I haven't had much opportunity to explain why I'm doing this, but when I'm talking to myself about it, I say that I feel ready to start with someone who already has a history. I hate the thought that we fear and reject children whose lives have been hard, in favor of kids who are shiny and new. It feels consumerist, and more to the point, it feels like a lie. If a baby is a blank slate for projecting our aspirations to innocence and perfection, an older foster child seems to serve the opposite function; the pessimism I hear echoes our fear of human darkness, anger, weakness and pain.

I don’t know that what we are doing is “right”. I don't want to prove my moral mettle, or impress my friends or my god. But when I think about taking in and taking on a child who is already half grown-up and fully complicated, I feel a rush of maternal feelings that have always eluded me when I try to imagine having a baby. We haven’t struggled with infertility, and I’ve never been pregnant. My partner and I feel meant to do this, and it just descended on us over time with a heavy, stubborn certainty. Some days I feel excited about it, and some days I feel terrified. But like all such things, the decision seems not to rest on any momentary emotional state.

In some way, it doesn't seem like a decision at all. It just feels like it has to be done, by someone, and it might as well be us. There are more than 30,000 kids in temporary foster care in Los Angeles, most with little chance of being reunited with their birth parents. More than half drop out of high school, only 5% go to college, and 25% end up homeless. Thousands age out of foster care without anyone to help them make the transition - to loan them a deposit on a first apartment, or buy them their first car, or advise them about an important job interview.

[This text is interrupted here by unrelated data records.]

DFT results

r2SCAN+rVV10 gives BaRh4Bi12 in Im-3 a shear modulus of 36.8 GPa, a Young's modulus of 95.9 GPa, a Poisson ratio of 0.30, a density of 10.9 g/cm³, a hydrostatic bulk modulus of 80.2 GPa and a universal anisotropy index of 0.49.

r2SCAN+U gives In2CrF6 in P-1 a mean electron effective mass of 1.20 electron masses.

r2SCAN meta-GGA predicts that Ti5Si3O in P63/mcm has a shear modulus of 126 GPa, a Young's modulus of 304 GPa, a Poisson ratio of 0.21, a density of 4.64 g/cm³, a hydrostatic bulk modulus of 173 GPa and a universal anisotropy index of 0.02.

r2SCAN+rVV10 gives La2AuSb4 in P-4m2 an electrons per atom (filled shells, Sb 5s) of 1.6, a band centre from the Fermi level (filled shells, Sb 5s) of -9.00 eV, an electrons per atom (filled shells, Sb 5p) of 3.5 and a band centre from the Fermi level (filled shells, Sb 5p) of -2.28 eV.

r2SCAN meta-GGA predicts that La6Zn5Si in Cmmm has an elastic constant (C11) of 91.3 GPa, an elastic constant (C12) of 25.6 GPa, an elastic constant (C13) of 40.8 GPa, an elastic constant (C22) of 88.4 GPa, an elastic constant (C23) of 38.3 GPa and an elastic constant (C33) of 76.8 GPa.

HSE06 hybrid DFT gives Cs2Ba2(CO3)3 in I2_13 a computed band gap of 6.25 eV.

r2SCAN meta-GGA gives Ca4AgGa in C2/c a field gradient Vzz (Ag) of 7.92 ×10²¹ V/m², a field gradient's asymmetry (Ag) of 0.11, a field gradient Vzz (Ga) of 5.75 ×10²¹ V/m², a field gradient's asymmetry (Ga) of 0.37, a quadrupole coupling size (Ga) of 23.8 MHz and a highest NQR line (Ga) of 12.1 MHz.

r2SCAN meta-GGA predicts that Cu6OF11 in P1 has a mean electron effective mass of 6.20 electron masses.

r2SCAN+rVV10 gives C26H18Cl2N2Pd in P-1 an electron mass (at 8° from a) of 1.6 m_e, an electron mass (at 24° from b) of 2.8 m_e and an electron mass (at 13° from the normal to the ab plane) of 8.3 m_e.

r2SCAN meta-GGA gives YRhGe in Pnma an elastic constant (C11) of 206 GPa, an elastic constant (C12) of 68.9 GPa, an elastic constant (C13) of 89.0 GPa, an elastic constant (C22) of 216 GPa, an elastic constant (C23) of 116 GPa and an elastic constant (C33) of 177 GPa.

r2SCAN meta-GGA gives Hf2Pd4Cu3 in C2/m a mean Bader charge (Hf) of 1.76 e, a mean Bader charge (Pd) of -0.74 e and a mean Bader charge (Cu) of -0.19 e.

r2SCAN+rVV10 predicts that KAgYBr5 in C2/c has an electron density of states mass of 0.75 m_e, an effective density of conduction states at 300 K of 1.6e+19 per cm³, a distance to the next conduction band of 0.25 eV, a hole mass of 3.2 m_e, a hole density of states mass of 2.7 m_e and an effective density of valence states at 300 K of 1.1e+20 per cm³.

r2SCAN meta-GGA gives NiAgZn2 in P4/mmm a hydrostatic bulk modulus of 126 GPa.

r2SCAN meta-GGA predicts that CaAg2ZrF8 in I-4 has a hole mass (in the ab plane) of 6.5 m_e and a hole mass (along c) of 20 m_e.

r2SCAN+rVV10 predicts that Cs5K3I8 in R-3m has a field gradient Vzz (K) of 0.30 ×10²¹ V/m², a field gradient's asymmetry (K) of 0.94, a quadrupole coupling size (K) of 0.444 MHz and a highest NQR line (K) of 0.252 MHz.

r2SCAN meta-GGA gives the 119Sn Mössbauer spectrum of Ti6GaSn2 in P-62m an isomer shift against CaSnO3 or SnO2 (Sn) of 1.73 mm/s, a quadrupole splitting (Sn) of -1.13 mm/s, a field gradient Vzz (Sn) of 13.6 ×10²¹ V/m² and a field gradient's asymmetry (Sn) of 0.03.

r2SCAN meta-GGA predicts that Fr3(B12H12)Cl in R-3m has a hole mass (in the ab plane) of 2.5 m_e and a hole mass (along c) of 2.9 m_e.

r2SCAN meta-GGA gives Nd3Ir in Pnma a mean Bader basin volume (Nd) of 28.2 Å³ and a mean Bader basin volume (Ir) of 34.9 Å³.

r2SCAN with spin–orbit coupling gives C9H10ClF2NPd in P-1 a valence spin splitting of 0.00 meV, a valence spin splitting coefficient α of 0.00 eV Å, a conduction spin splitting of 0.00 meV and a conduction spin splitting coefficient α of 0.00 eV Å.

r2SCAN meta-GGA gives BaCa5 in Cmmm a mean Bader charge (Ba) of 0.61 e and a mean Bader charge (Ca) of -0.12 e.

r2SCAN meta-GGA gives Y12Co6Te in Im-3 a states at Fermi level with spin-orbit coupling of 0.59 per eV per atom.

r2SCAN meta-GGA gives MgNi3In2 in P6/mmm a width of hyperbolic range of 0.00 eV and a mean interband ε2 from 800 to 2500 nm of 35.

r2SCAN meta-GGA predicts that SrCaCu2Sb2 in P-3m1 has a reflectance (450 nm) of 52 %, a reflectance (550 nm) of 54 %, a reflectance (633 nm) of 50 % and a reflectance (650 nm) of 49 %.

r2SCAN meta-GGA predicts that AgAu2Zn in Imm2 has a mean interband ε2 from 800 to 2500 nm of 29.

r2SCAN+rVV10 gives K2BaPaTe4 in P2/m a volume of 39.6 Å³ per atom.

r2SCAN+rVV10 gives Rb2PbCl4F2 in C2/m a mean electron effective mass of 1.10 electron masses.

r2SCAN+rVV10 gives stibioclaudetite (SbAsO3) in P2_1/c a hole mass (along b) of 2.1 m_e, a hole mass (at 9° from the normal to the ab plane) of 3.3 m_e and a hole mass (at 9° from a) of 8.4 m_e.

r2SCAN meta-GGA predicts that Yb2Te2S2O13 in P-1 has a largest spin moment within a sphere of 0.95 μB.

r2SCAN meta-GGA predicts that Co2PdSn4 in R-3m has a field gradient Vzz (Co) of -2.84 ×10²¹ V/m², a field gradient's asymmetry (Co) of 0.03, a quadrupole coupling size (Co) of 28.9 MHz, a highest NQR line (Co) of 6.18 MHz, a field gradient Vzz (Pd) of -11.1 ×10²¹ V/m² and a field gradient's asymmetry (Pd) of 0.01.

r2SCAN+rVV10 predicts that C11H11FN2OS in P-1 has a volume of 9.8 Å³ per atom.

r2SCAN meta-GGA gives Ca5Al2Ge2N8 in Pbcn a volume of 13.4 Å³ per atom.

r2SCAN meta-GGA gives Ag2Al3 in R-3m a unscreened plasma energy of free electrons of 6.89 eV, a least unscreened plasma energy over polarisations of 5.37 eV, a lowest plasmon of 12.49 eV, a plasmonic quality −ε1/ε2 at 633 nm of 1.1, a sunlight absorbed by an opaque piece of 21 % and a daylight through a 10 nm film of 17 %.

orthorhombic SrMgAg (0 0 1) surface in Pnma, 8.8-Å-thick slab / vdW-DF-cx / work function Φ 1.6 eV
tetragonal CaZn4Al2 in I4/mmm, V_Ca[0] center, supercell size: 28 atoms, reference: pure elements / MS-PBEl (remark: doubtful: it includes the strain energy of another functional's geometry) / formation energy 1.5 eV
VCr2CoRh4 in I4/mmm / DFT (PBEsol) (remark: doubtful) / theoretical density 10.35 g/cc / mean nearest-neighbour distance 2.593 angstrom / unit cell dimension a 5.281 angstrom / cell parameter along the c axis 7.197 angstrom / average nearest-neighbor distance around Rh (CN = 12) 2.609 angstrom / average nearest-neighbor distance around Co (CN = 12) 2.609 angstrom
hexagonal Nb4InB2P (11-20) surface in P-6m2, 6.5-Å-thick slab / DFT (PBEsol) / surface energy 2.9 J m⁻²
SrCuNiF6 in C2, neutral F vacancy (site 3 of 3), 27-atom cell / DFT (r2SCAN) / largest displacement of a host atom 0.315 angstrom
TlF, (010) slab, ~9 Å thick, outermost Tl replaced by In / hybrid DFT (HSE06) / computed smallest direct gap 3.126 eV
Zr3Ta2C5, (100) slab, ~14 Å thick ({211} of the parent cubic lattice) / HISS / work function Φ 4.8 eV
tetragonal V5S4 in I4/m, I_S center, 1 out of 12 / HISS / density of states N(E) averaged over approximately EF ± 0.4 eV 0.342 states/eV per atom
monoclinic Mg2TeO5 in C2/c, In_Mg center, with 8.33% indium / MGGAC / computed maximum gap around the Fermi energy 3.165 eV / computed E_LUMO − E_HOMO 0.000 eV
half-Heusler ZrIrAs (1 1 0) surface, 12.9-Å-thick slab / SevenNet-l3i5 (machine-learned potential) / surface energy 1.3 J m⁻²
InAlSb2 in P-4m2, (100) surface, 6.7 Å film / DFT (r2SCAN) / computed smallest direct gap 0.746 eV
Ta3O7F in Cmmm, (010) surface, 5.3 Å film / EV93 / conduction band minimum below the vacuum level 2.8 eV
tetragonal LiCuIn2Se4 in I-42m, V_Se[0] center, supercell size: 32 atoms, reference: pure elements / DFT (r2SCAN) / formation energy 2.6 eV
Pb7Se3Te4 in Cm / DFT (PBEsol) / unit cell dimension a 7.704 angstrom / lattice constant b 4.453 angstrom / cell parameter along the c axis 25.57 angstrom
rhombohedral Ba2La2ZnW2O12 in R-3, W_i[0] center, 38 atoms per supercell / HSEsol / computed maximum gap around the Fermi energy 1.601 eV / computed E_LUMO − E_HOMO 0.512 eV / total magnetization of the cell 2 μB / maximum atom-resolved spin moment 1.147 μB [lab value: undoped Ba2La2ZnW2O12 (R-3): band gap 3.75 eV (powder, diffuse reflectance)]
monoclinic V3Se4 (1 1 0) surface in C2/m, 9.6-Å-thick slab / DFT (r2SCAN) (remark: not the ground state) / work function Φ 5.0 eV
hexagonal HfCoAl (10-10) surface in P-62m, 5.9-Å-thick slab / DFT (PBEsol) / surface energy 2.4 J m⁻²
tetragonal Mg3Hg2Se5 in I-4m2, Sb_Se center (next to 4 Hg), 1 out of 25 / DFT (PBEsol) / substitution energy 1.4 eV
trigonal Ni2AgIn2 (10-10) surface in P-3m1, 11.2-Å-thick slab / DFT (r2SCAN) (remark: doubtful: the cell's symmetry or starting geometry may have kept it from a lower structure) / surface energy 1.4 J m⁻²
monoclinic MgLa2RhO6 (0 1 0) surface in P2_1/c, 8.4-Å-thick slab / DFT (PBEsol) / computed energy band gap 0.0 eV
Zr3AlS in Cmcm, neutral S interstitial, 30-atom cell, from the pure elements / DFT (LDA) (remark: doubtful: it includes the strain energy of another functional's geometry) / formation energy -1.6 eV
tetragonal CuO in P4_2/mmc, S_O center, 1 out of 16 / r²SCAN+D3(BJ) (remark: doubtful: a missing or small moment may come from starting with too little spin, or none) / density of states N(E) averaged over approximately EF ± 0.4 eV 0.544 states/eV per atom
trigonal Fe3Al2Si in P-3m1, Cu_Fe center (8-fold site), 1 out of 27 / DFT (PBEsol) (remark: doubtful) / total magnetization of the cell 6.306 μB / maximum atom-resolved spin moment 0.344 μB
orthorhombic FeAg3F7 in Cmmm, Br_F center (2-fold site), with 14.3% bromine / hybrid DFT (HSE06) (remark: not the ground state) / density of states N(E) averaged over approximately EF ± 0.4 eV 0.123 states/eV per atom / degree of spin polarisation around EF 99.55 % / total magnetization of the cell 4 μB / maximum atom-resolved spin moment 4.135 μB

Calculated properties

| Compound | Space group | Case | Theory | Remark | Result |
|---|---|---|---|---|---|
| Sb2Sc3Te | P6_3/mmc | - | r²SCAN-L | - | density of states within about 0.4 eV of the Fermi level 0.461 states/eV per atom |
| Sn6Ge5Pb | P3m1 | - | vdW-DF-cx | - | density of states within about 0.4 eV of the Fermi level 0.223 states/eV per atom |
| S10Sn4V | P-3m1 | - | BEEF-vdW | - | density of states within about 0.4 eV of the Fermi level 0.221 states/eV per atom; spin polarisation near the Fermi level 82.55 %; largest spin moment on one atom 1.413 μB |
| TaSn3Se8 | P3m1 | - | r²SCAN+rVV10 | doubtful: the average over energy may be far from the value at the Fermi level itself, and can even change the other way | density of states within about 0.4 eV of the Fermi level 0.210 states/eV per atom |
| Ni4Pt7 | P-1 | -2% biaxial strain parallel to (010) | r2SCAN | - | density of states within about 0.4 eV of the Fermi level 1.049 states/eV per atom; spin polarisation near the Fermi level -46.63 %; largest spin moment on one atom 0.951 μB |
| GePt2Sn | Fdd2 | - | HSE06 | - | density of states within about 0.4 eV of the Fermi level 0.311 states/eV per atom |
| Mo3VS8 | P-6m2 | at 3 GPa | SOGGA11 | - | density of states within about 0.4 eV of the Fermi level 0.212 states/eV per atom; spin polarisation near the Fermi level -3.37 %; largest spin moment on one atom 0.293 μB |
| RhSn2 | Cmce | +1% biaxial strain in the (010) plane | SCAN | - | density of states within about 0.4 eV of the Fermi level 0.346 states/eV per atom |
| Nb7Ni | R-3m | [11-20] axis strained by +1%, remaining dimensions unchanged | HSE06 | - | density of states within about 0.4 eV of the Fermi level 0.742 states/eV per atom; energy relative to the unstrained cell 1.303 meV/atom; uniaxial stress, positive in tension 2.483 GPa |
| RuSiTi | Pnma | -1.5% biaxial strain parallel to (001) | mBEEF | - | density of states within about 0.4 eV of the Fermi level 0.448 states/eV per atom |
| RaCrS2 | P4/nmm | no spin | v2-sregTM | - | density of states within about 0.4 eV of the Fermi level 1.537 states/eV per atom |
| Ag4Pt4ScY3 | Cm | +1.2% strain applied along the [100] axis | HSE06 | - | density of states within about 0.4 eV of the Fermi level 0.399 states/eV per atom; energy relative to the unstrained cell 0.638 meV/atom; uniaxial stress, positive in tension 0.880 GPa |
| Ti3Si5C8 | P3m1 | - | r²SCAN+rVV10 | - | density of states within about 0.4 eV of the Fermi level 0.319 states/eV per atom; spin polarisation near the Fermi level 16.95 %; largest spin moment on one atom 0.557 μB |
| Fe2Pu | P6_3/mmc | - | PBEsol | doubtful: the cells may be in different spin or electronic states, so their differences needn't come from the stated change | density of states within about 0.4 eV of the Fermi level 2.545 states/eV per atom |
| In8IrLa2 | P4/mmm | +2% strain applied along the [110] axis | r²SCAN+rVV10 | - | density of states within about 0.4 eV of the Fermi level 0.386 states/eV per atom |
| Al12Mo | Im-3 | - | rMGGAC | - | density of states within about 0.4 eV of the Fermi level 0.286 states/eV per atom |
| FePb4 | P4/mcc | on the lattice of FeSn4 | LDA | - | density of states within about 0.4 eV of the Fermi level 0.631 states/eV per atom; largest spin moment on one atom 0.000 μB |
| Co7RuTa4 | P2/m | +2.4% biaxial strain parallel to (001) | PBEsol | - | density of states within about 0.4 eV of the Fermi level 1.433 states/eV per atom; spin polarisation near the Fermi level -11.58 %; largest spin moment on one atom 0.516 μB; mean in-plane stress, positive in tension 9.165 GPa |
| GaAlNSb | Pmc21 | - | r2SCAN | - | density of states within about 0.4 eV of the Fermi level 0.178 states/eV per atom |
| B7N5P2 | R3m | - | PBEsol | - | density of states within about 0.4 eV of the Fermi level 0.072 states/eV per atom |
| C8Ge7Si | R3m | at a pressure of 1 GPa | GFN1-xTB (tight binding) | - | density of states within about 0.4 eV of the Fermi level 0.189 states/eV per atom |
| Al2As3N3P4 | Amm2 | with the lattice vectors of Al2B4N3As3 | rVV10 | - | density of states within about 0.4 eV of the Fermi level 0.312 states/eV per atom |
| CSnTaZr | P-3m1 | - | BLYP | - | density of states within about 0.4 eV of the Fermi level 0.406 states/eV per atom |
| Al5Bi3Ga2N4 | R3m | - | r2SCAN | - | density of states within about 0.4 eV of the Fermi level 0.193 states/eV per atom |
| Ta12RhAuSb2 | Pmm2 | +1.6% biaxial strain in the (001) plane | PBEsol | - | density of states within about 0.4 eV of the Fermi level 0.846 states/eV per atom; energy relative to the unstrained cell 12.10 meV/atom; mean in-plane stress, positive in tension 6.621 GPa |
| BeCu2Se4Si | Amm2 | - | LDA | - | density of states within about 0.4 eV of the Fermi level 0.197 states/eV per atom |
| CoAl6 | R-3m | spins ferromagnetic | r2SCAN | - | density of states within about 0.4 eV of the Fermi level 0.412 states/eV per atom; spin polarisation near the Fermi level -15.94 %; largest spin moment on one atom 0.917 μB |
| GeIn2S2Te2 | Pmm2 | at 0.5 GPa | rev-vdW-DF2 | - | density of states within about 0.4 eV of the Fermi level 0.306 states/eV per atom |
| FePtCu | Imm2 | spins 120° spiral | PBEsol | - | density of states within about 0.4 eV of the Fermi level 0.917 states/eV per atom; largest spin moment on one atom 2.818 μB; energy relative to the parallel start 169.2 meV per Fe atom |
| GePtSiTi2 | Immm | - | HISS+SOC | doubtful: the average over energy may be far from the value at the Fermi level itself, and can even change the other way | density of states within about 0.4 eV of the Fermi level 0.360 states/eV per atom |
| S5SeSn4Te2 | P1 | - | LDA | - | density of states within about 0.4 eV of the Fermi level 0.172 states/eV per atom |
| VSn4 | I-42m | +2% uniaxial strain along [100] | r2SCAN | - | density of states within about 0.4 eV of the Fermi level 0.406 states/eV per atom; largest spin moment on one atom 1.944 μB |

{"formula": "gas-phase proton-transfer reaction MoF5 + HCl → MoClF4 + HF", "xc": "CCSD(T)//ωB97X-D3(BJ)", "remark": "the same calculation in ωB97M-V missed its lab check on activation energies; its basis overbinds saddles with such heavy atoms, so the barrier is probably too low", "H(TS) − H(separated reactants) at 298 K on the doublet (S = 1/2) surface [kJ/mol]": 0.3}
{"formula": "solution-phase reaction Si(OH)3(NHBH2) + HF → BH2(NH2) + SiF(OH)3 (solvent: water)", "case": "1 mol dm⁻³ in pure water, undissociated forms, no explicit solvent", "xc": "r²SCAN-D4/SMD//B3LYP-D4", "remark": "ωB97M-V favors borates' fluorination far too much, to judge by measurements; the continuum hydrates HF too weakly", "Gibbs free energy of reaction at 25 °C [kJ/mol]": -96.7}
{"formula": "orthorhombic dinickel silicide", "case": "relaxed using the r2SCAN functional, b the shortest axis and c the longest", "xc": "DFT-r2SCAN", "ballistic conductance per unit area across the (111) plane [×10¹⁵ S/m²]": 0.664}
{"formula": "P21/c HfO2 with 3.12% of the cations replaced by Sr, charge-balanced by O vacancies at 1.56% site concentration", "case": "polar-phase (001) in-plane lattice, ε∥ = -3%, this phase in its lowest-energy epitaxial orientation, single quasirandom Hf31SrO63 supercell", "xc": "r²SCAN+rVV10", "lattice parameter β of the monoclinic cell [degrees]": 97.5, "volume/cation [Å³]": 33.08, "σin-plane, mean (+ tensile, − compressive) [GPa]": -14.2}
{"formula": "an SnS-type monolayer of GeS", "case": "at -2% biaxial strain, relaxed from a polar start", "xc": "PBEsol with spin-orbit coupling", "remark": "not checked against measurements", "calculated band gap [eV]": 0.9}
{"formula": "gaseous triisopropoxoaluminium (Al(OiPr)3)", "case": "Al atom (bonded to 3 O), free molecule", "xc": "r²SCAN ΔSCF on r²SCAN+rVV10 geometries", "remark": "its lab check passed, but lacked some of these elements", "aluminum 2p3/2 core-electron binding energy shift (ΔCEBE) from Al bonded to 3 Cl in gaseous AlCl3 [eV]": -2.78, "Al 2p3/2 CLS in the initial-state approximation, relative to Al bonded to 3 Cl in an isolated AlCl3 molecule [eV]": -2.88, "final-state contribution to the Al 2p3/2 core-level shift relative to Al bonded to 3 Cl in gas-phase AlCl3 [eV]": 0.10}
{"formula": "Al_Ru antisite 1.3 Å below the Al-terminated RuAl(100) surface", "xc": "rev-vdW-DF2", "signed vertical distance of Al above the clean slab's top atoms [Å]": -1.53, "off-site relaxation distance of aluminum [Å]": 0.27, "interatomic distance between Al and the closest other Al [Å]": 2.63, "nearest Al–Ru separation [Å]": 2.64, "AIM atomic charge q_Al [e]": 1.03, "maximum host-atom displacement [Å]": 0.16}
{"formula": "amorphous HfO2 surface with OH at an areal density of 6.7 nm⁻²", "case": "C atom (bonded to 3 H and Si; one of 3 alike) of intact adsorbed SiMe3(OEt), areal coverage of 0.84 per square nanometer", "xc": "r²SCAN+rVV10", "remark": "one small patch, and a learned potential made the glass", "smallest bond length d(C–H) [Å]": 1.09, "longest C-H bond distance [Å]": 1.10, "C-Si bond distance [Å]": 1.86, "height above the topmost non-hydrogen atom of the adsorbate-free surface [Å]": -0.1}
{"formula": "the gas-phase reaction W(NEt2)6 → W(NHEt)(NEt2)5 + C2H4", "xc": "PBE0-D3(BJ)", "remark": "not checked against measurements", "enthalpy of reaction at 298 K [kJ/mol]": 55.4, "reaction entropy change at 298 K, 1 bar [J/(mol K)]": 190}
{"formula": "Ga-Zn-O in the amorphous phase (Ga:Zn at. ratio 5:1)", "case": "60 Ga atoms, defect-free, melt-quenched sample 2", "xc": "DFT-r2SCAN", "remark": "not checked against measurements; a learned potential made the glass", "mean Ga 1s core-level binding-energy shift in the initial-state approximation for the 39 sites bonded to 4 O, with respect to the mean of all Ga sites [eV]": 0.02, "mean Ga 1s core-level binding-energy shift in the initial-state approximation for the 21 sites bonded to 5 O, with respect to the mean of all Ga sites [eV]": -0.04}
{"formula": "the gas-phase dissociation GeH3(OH) → GeH2(OH) + H", "xc": "PBE0-D3(BJ)//ωB97X-D3(BJ)", "remark": "not checked against measurements", "bond strength (BDE, 0 K) [eV]": 3.37}
{"formula": "scandium nickel silicide (ScNi2Si2)", "sg": "I4/mmm, #139", "case": "single-crystalline, (001) top surface, in-plane current with I ⟂ [100], specularity parameter p = 0 at all surfaces", "xc": "r²SCAN + a Boltzmann size-effect model", "remark": "not checked against measurements; its bulk resistivity comes from a calculation that missed its lab check", "295 K resistivity of a square nanowire, 5 nm × 5 nm cross-section [μΩ·cm]": 47.7, "295 K resistivity of a square nanowire, 10 nm × 10 nm cross-section [μΩ·cm]": 33.7, "295 K resistivity of a square nanowire, 20 nm × 20 nm cross-section [μΩ·cm]": 26.9}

I feel strangely touched when I think about the possibility that someone else’s child might someday sit with ease at our dinner table. I feel a fierce protective instinct when I think about advocating for a kid whose education has been interrupted by personal chaos beyond their control. I go to the institutional "foster care facility" where we're doing our training courses, and I look at the deformed bureaucracy that professes a desire to do the right thing and dehumanizes these kids every day, and I feel my mind and my heart and all of my personal resources click into overdrive like a machine or an athlete getting ready for competition. I feel beyond myself. I feel that there is a very good possiblity I will "fail" in the ways that one measures such things, and I don't care. The system is building the conditions for failure every day, and maybe I can interrupt it just long enough for someone to catch a break.

We’ll see what happens. The foster care system is already sending us clear messages to beware, be realistic, and be ready. But for me all that matters is to try.